Two clear impressions have stayed with me—that we Nova Scotians are ready to speak perceptively, even courageously about our shared challenges, and that one major key to meeting those challenges is the institution of some kind of carbon pricing system.
One option is the pollution tax presented in the Broten Report, which would allow existing taxes to be reduced as it is implemented.
Another is ‘carbon fee and dividend’, advanced by the Citizens Climate Lobby, which is a simpler, more transparent mechanism that would rebate its proceeds directly to Nova Scotians.
It seems to me that either of these, or some hybrid of the two, could work to reduce our greenhouse gas emissions. Even better, if designed with the long view in mind, carbon pricing could drive other progressive changes and spin off winners in many quarters.
The rest of Canada and the world would begin to see Nova Scotia as a leader in responsible sustainability—a place where commercial, environmental, and social progress are linked for the common good.
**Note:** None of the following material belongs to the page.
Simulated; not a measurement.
{"formula": "Ba2Zn4Ga3Al", "space_group": "P-4m2", "property": "relaxed structure and formation energy", "method": {"name": "r²SCAN", "program": "dft", "known_error": "On alloys and other crystals with few anions or none in our tests, it missed measured formation enthalpies by 0.05 eV per atom and volumes by 1.5% on average. Its competing phases and elements may have used any of our builds. Put on one zero, their energies agreed within 0.13 meV per atom in nine of ten, but about one magnetic run in fifty ended in another state."}, "notes": ["A learned potential took the relaxation's first steps, and DFT finished it. No distortion of lower symmetry was looked for, except any that an order of spins or orbitals brings, so the crystal may be unstable against one.", "The hull is built from a list of measured and predicted phases of these elements, in the same method. Most of those were relaxed by a learned potential and then loosely by DFT, which in a few left the potential's cell as it was.", "The states at the Fermi level are averaged over about 0.1 eV.", "A label such as Zn1 counts that element's sites, in the structure's order.", "The formation energy is relative to bcc Ba, hcp Zn, α-Ga and fcc Al.", "Our list of phases has no other structure of this formula, so none was compared."], "structure": {"cell": {"a": 4.46, "c": 11.062}, "sites": [["Ba", "2g", 0, 0.5, 0.246], ["Zn", "1a", 0, 0, 0], ["Zn", "1b", 0.5, 0.5, 0], ["Zn", "2g", 0, 0.5, 0.6305], ["Ga", "1c", 0.5, 0.5, 0.5], ["Ga", "2g", 0, 0.5, 0.8755], ["Al", "1d", 0, 0, 0.5]], "relaxed_in": "r²SCAN", "before_relaxation": {"source": "a calculated one from the Alexandria database", "space_group": "P-4m2", "cell": {"a": 4.524, "c": 11.105}, "sites": [["Ba", "2g", 0, 0.5, 0.2467], ["Zn", "1a", 0, 0, 0], ["Zn", "1b", 0.5, 0.5, 0], ["Zn", "2g", 0, 0.5, 0.6302], ["Ga", "1c", 0.5, 0.5, 0.5], ["Ga", "2g", 0, 0.5, 0.8745], ["Al", "1d", 0, 0, 0.5]]}}, "values": {"formation_energy_eV_per_atom": -0.352, "energy_above_hull_meV_per_atom": 39, "cohesive_energy_eV_per_atom": 2.56, "band_gap_eV": 0.0, "states_at_fermi_level_per_eV_per_atom": 0.42, "unenhanced_sommerfeld_coefficient_mJ_per_K2_per_mol_of_atoms": 0.99, "density_g_per_cm3": 5.83, "volume_Å3_per_atom": 22.0, "magnetic_order": "none", "dimensions_of_bonding": 3, "is_polar": false, "nearest_neighbours_Å": {"Zn–Ga": 2.62, "Zn–Al": 2.66, "Ba–Ga": 3.43}, "neighbours": {"Ba": "6 Ga (4 at 3.43 and 2 at 3.59 Å), 8 Zn (4 at 3.44 and 4 at 3.52 Å) and 2 Al at 3.59 Å", "Zn1 and Zn2": "4 Ga at 2.62 Å, 4 Zn at 3.15 Å and 4 Ba at 3.52 Å [distorted cuboctahedron]", "Zn3": "3 Ga (2 at 2.66 and 1 at 2.71 Å), 2 Al at 2.66 Å and 4 Ba at 3.44 Å", "Ga1": "4 Zn at 2.66 Å, 4 Al at 3.15 Å and 4 Ba at 3.59 Å [distorted cuboctahedron]", "Ga2": "5 Zn (4 at 2.62 and 1 at 2.71 Å) and 4 Ba at 3.43 Å", "Al": "4 Zn at 2.66 Å, 4 Ga at 3.15 Å and 4 Ba at 3.59 Å [distorted cuboctahedron]"}, "lowest_mixture_of_other_formulas": [{"formula": "BaZn13", "space_group": "Fm-3c", "share_of_atoms": 0.382, "formation_energy_eV_per_atom": -0.216, "structure_is_from": "the Materials Project"}, {"formula": "BaGa2", "space_group": "P6/mmm", "share_of_atoms": 0.368, "formation_energy_eV_per_atom": -0.577, "structure_is_from": "the Materials Project"}, {"formula": "BaZnGaAl2", "space_group": "I4mm", "share_of_atoms": 0.227, "formation_energy_eV_per_atom": -0.378, "structure_is_from": "OQMD"}, {"formula": "BaGa2Al2", "space_group": "I4/mmm", "share_of_atoms": 0.023, "formation_energy_eV_per_atom": -0.438, "structure_is_from": "the Materials Project"}], "energy_above_that_mixture_meV_per_atom": 39}, "notes_on_the_results": {"notes": ["No lower state came from starting with parallel spins."]}, "run_times": {"relaxation_and_ground_state": ["The learned potential PET-MAD, first guess at the structure, which DFT may not use (10 atoms): 12 s on 4 vCPUs (AMD EPYC).", "r²SCAN single point, 5 runs (10 atoms): from 13 s (144 k-points, light settings) to 23 s (144 k-points, spin-polarised, light settings) on 4 vCPUs (AMD EPYC), summing to 93 s.", "r²SCAN relaxation, 2 runs (10 atoms): 10 s (196 k-points, 5 steps) and 13 s (384 k-points, 4 steps) on 16 vCPUs (AMD EPYC).", "r²SCAN single point with band energies (10 atoms, 196 k-points, bands at 121 k-points): 14 s on 16 vCPUs (AMD EPYC).", "Together these used 17 vCPU-minutes."]}}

Please don’t get me wrong: pricing carbon alone won’t free us from our unsatisfying, unsustainable present. It does look like a step in several right directions, however, whereas continuing to do what we’ve been doing promises to take us nowhere.
The “Let’s Talk Taxes” group I was part of saw this and were ready to move forward. If enough other Nova Scotians are like them, and if the current government—as it claims—has the courage to make the tough decisions on which a stronger future can be built, we can start remaking our province in very positive ways. I believe we’re ready to meet the challenges that face us—let’s start by putting a price on carbon.